Sunday, May 8, 2011

Prayer of the Monastic Elders

Recently one of our elder sisters has taken a turn for the worse and it is hard to see her become even more diminished. It struck me though, that all of our elders, despite their challenges, come to prayer with us every day, three times a day. They participate to the extent they are able and we help them participate.

They are an example of an important aspect of monastic prayer, it is prayer to the end, the prayer of endurance, the prayer that continues through diminishment, suffering and letting go. For these elders prayer has become the essence of prayer, it is simply being before God in the presence and with the support of community. For many of them it is now prayer beyond words and concepts, it is the prayer at its most simple and real.
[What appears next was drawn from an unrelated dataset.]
11.19, 29.1], [-0.22, 13.63, 28.39], [-1.87, 9.92, 28.04], [-2.24, 11.79, 27.52], [0.74, 10.01, 48.8], [2.58, 10.49, 48.3], [-1.14, 1.9, 48.13], [-0.17, 9.13, 47.32], [2.75, 9.18, 46.66], [-1.12, 8.23, 45.71], [3.9, 9.93, 45.2], [0.82, 9.9, 44.59], [2.4, 7.52, 44.04], [-0.69, 1.5, 43.61], [2.7, 8.75, 42.43], [4.67, 9.35, 42.01], [3.09, 11.71, 41.44], [1.68, 8.11, 40.82], [1.18, 10.05, 40.33], [0.61, 7.33, 39.28], [2.24, 10.82, 38.79], [2.53, 8.99, 38.17], [0.73, 8.44, 37.61], [3.26, 11.47, 37.18], [1.0, 9.66, 36.0], [2.98, 10.25, 35.58], [-0.85, 1.74, 35.01], [-0.02, 9.02, 34.39], [2.87, 9.15, 33.9], [-1.08, 8.24, 32.85], [3.95, 9.95, 32.37], [0.78, 9.91, 31.74], [2.43, 7.57, 31.24], [-0.66, 1.55, 30.73], [2.65, 8.9, 29.74], [4.57, 9.4, 29.15], [2.71, 11.93, 28.38], [1.6, 8.21, 28.12], [1.04, 10.07, 27.43], [-3.77, 6.39, 48.8], [-1.93, 6.86, 48.3], [-0.01, 7.33, 48.13], [0.96, 14.56, 47.32], [-1.76, 5.56, 46.66], [0.01, 13.66, 45.71], [-0.61, 6.3, 45.2], [-3.69, 6.27, 44.59], [-2.11, 3.9, 44.04], [0.44, 6.94, 43.61], [-1.81, 5.13, 42.43], [0.16, 5.72, 42.01], [-1.42, 8.09, 41.44], [2.8, 13.55, 40.82], [-3.33, 6.43, 40.33], [1.74, 12.77, 39.28], [-2.27, 7.2, 38.79], [-1.98, 5.36, 38.17], [1.85, 13.87, 37.61], [-1.25, 7.84, 37.18], [-3.51, 6.03, 36.0], [-1.53, 6.63, 35.58], [0.27, 7.18, 35.01], [1.11, 14.45, 34.39], [-1.64, 5.52, 33.9], [0.05, 13.67, 32.85], [-0.58, 6.31, 32.39], [-3.73, 6.29, 31.72], [-2.11, 3.95, 31.18], [0.45, 6.98, 30.82], [-1.83, 5.23, 29.68], [0.06, 5.78, 29.26], [-1.51, 8.04, 28.59], [2.08, 13.71, 27.83], [-3.65, 6.73, 27.28], [-0.39, 4.58, 48.8], [1.45, 5.05, 48.3], [3.37, 5.52, 48.13], [-1.3, 3.69, 47.32], [1.63, 3.75, 46.66], [3.39, 11.85, 45.71], [2.77, 4.49, 45.2], [-0.31, 4.46, 44.59], [1.28, 2.09, 44.04], [-1.81, 14.18, 43.61], [1.57, 3.32, 42.43], [-2.09, 12.97, 42.01], [1.97, 6.27, 41.44], [0.55, 2.68, 40.82], [0.05, 4.62, 40.33], [-0.52, 1.9, 39.28], [1.11, 5.39, 38.79], [1.4, 3.55, 38.17], [-0.4, 3.0, 37.61], [2.13, 6.03, 37.18], [-0.12, 4.22, 36.0], [1.85, 4.82, 35.58], [-1.98, 14.43, 35.01], [-1.14, 3.58, 34.39], [1.74, 3.71, 33.9], [3.43, 11.86, 32.85], [2.8, 4.5, 32.35], [-0.32, 4.47, 31.78], [1.32, 2.13, 31.16], [-1.82, 14.2, 30.73], [1.63, 3.36, 29.58], [-2.08, 12.93, 29.13], [1.89, 6.36, 28.72], [0.26, 2.71, 27.76], [-0.32, 4.7, 27.43], [4.12, 8.2, 48.8], [-5.31, 8.67, 48.3], [-3.39, 9.14, 48.13], [3.21, 7.31, 47.32], [0.5, 16.43, 46.66], [2.27, 6.42, 45.71], [-3.99, 8.11, 45.2], [4.2, 8.08, 44.59], [0.15, 14.77, 44.04], [-2.94, 8.75, 43.61], [0.44, 16.0, 42.43], [-3.22, 7.53, 42.01], [-4.8, 9.9, 41.44], [-0.58, 15.36, 40.82], [4.56, 8.24, 40.33], [-1.65, 14.58, 39.28], [5.62, 9.01, 38.79], [0.27, 16.23, 38.17], [4.11, 6.62, 37.61], [-4.63, 9.65, 37.18], [4.39, 7.85, 36.0], [-4.91, 8.44, 35.58], [-3.11, 8.99, 35.01], [3.37, 7.2, 34.39], [0.61, 16.39, 33.9], [2.3, 6.43, 32.85], [-3.99, 8.11, 32.36], [4.23, 8.11, 31.77], [0.11, 14.8, 31.17], [-2.97, 8.73, 30.75], [0.35, 16.06, 29.57], [-3.32, 7.56, 29.14], [-4.99, 9.87, 28.19], [-0.77, 15.48, 27.93], [4.31, 8.33, 27.48]], "largest_force_eV_per_A": 0.018}, "notes_on_the_results": {"warnings": ["InPS₄'s bare levels, and so the dipole, are those of its partly filled plane, and may be far from a real surface's. So may the line-up, where the crystals hardly bond.", "Alone, the slab of Au₂O₃ has states deep in its gap, as a face that isn't fully reconstructed does. Its bare levels, the dipole and the work may therefore be far from a real surface's, and so may the line-up where the crystals hardly bond.", "The joined cell has rearranged, moving an atom of S in InPS₄ by 1.9 Å, and another search could end elsewhere."]}, "run_times": ["structure search with the learned potential PET-MAD and D3 (259 atoms): 1,050 s on 16 vCPUs (AMD EPYC).", "r²SCAN+rVV10 potentials and edges of a bulk crystal in our DFT code, 2 runs (6 to 10 atoms): 9 to 10 s each on 16 vCPUs (AMD EPYC).", "HSE06 band edges of a bulk crystal in our DFT code, 2 runs (6 to 10 atoms): 13 to 31 s each on 16 vCPUs (AMD EPYC, Intel Xeon).", "r²SCAN+rVV10 relaxation of a slab in our DFT code, 3 runs (84 to 259 atoms): 71 to 837 s each on 16 vCPUs (AMD EPYC, Intel Xeon).", "r²SCAN+rVV10 single point of a slab in our DFT code, 3 runs (84 to 259 atoms): 24 to 529 s each on 16 vCPUs (AMD EPYC, Intel Xeon)."]}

Perhaps this kind of prayer is the ultimate fruit of monastic life. Most of us we are about being busy, priding ourselves on how much we are accomplishing and sometimes being secretly resentful of having to interrupt our day with the call to prayer. But this busyness is an illusion, we think that all this work is really accomplishing something, that we are the important people in the community. But that is the advantage of praying in the midst of community. Those of us who are (relatively!) young and active are allowed to see the example of those whose entire lives have become prayer. They don’t interrupt their days to pray, their being has become prayer.

Our culture tends not to value people who whom it considers marginal, people whose diminishment due to age or disability makes them unable to compete in our work and results centered society. But of course monasteries should be an alternative to that culture. Hopefully we can be at least a small witness to that ultimate, alternative society, the Reign of God. In this Reign of God it is not the obvious people who are central but instead the margins become the center. The people who come closest to manifesting this new society are not the ones with the most degrees, the most important titles or who get the most work done. In this little group of people struggling to make the Reign of God become manifest the people at the center are the ones who look like they are on the margins.

I have a ways to go before I really enter into this new reality. I would rather pray with all my distracted faculties, conscious and aware of what I am praying, or at least conscious of my distraction. There will probably come a time when my prayer is as simple as some of our sisters and someone else will take me to prayer as a new generation prays the same Psalms and the same prayers and someone I’ve never met will give me the Body of Christ. I’m not ready for that yet just as probably none of our sisters ever thought she would be ready. The prayer of diminishment, the prayer of simply being is something that usually comes gradually. And that is appropriate since God’s grace is something that works on us slowly and gradually and it transforms regardless of how hard we work and indeed grace transforms us at the deepest level when we are unable to either resist or cooperate with it. So this is the prayer of our elders, the prayer of presence, the prayer of simply being, the prayer of witness. And this is their gift to us, a gift that if we are all lucky, we too will one day experience.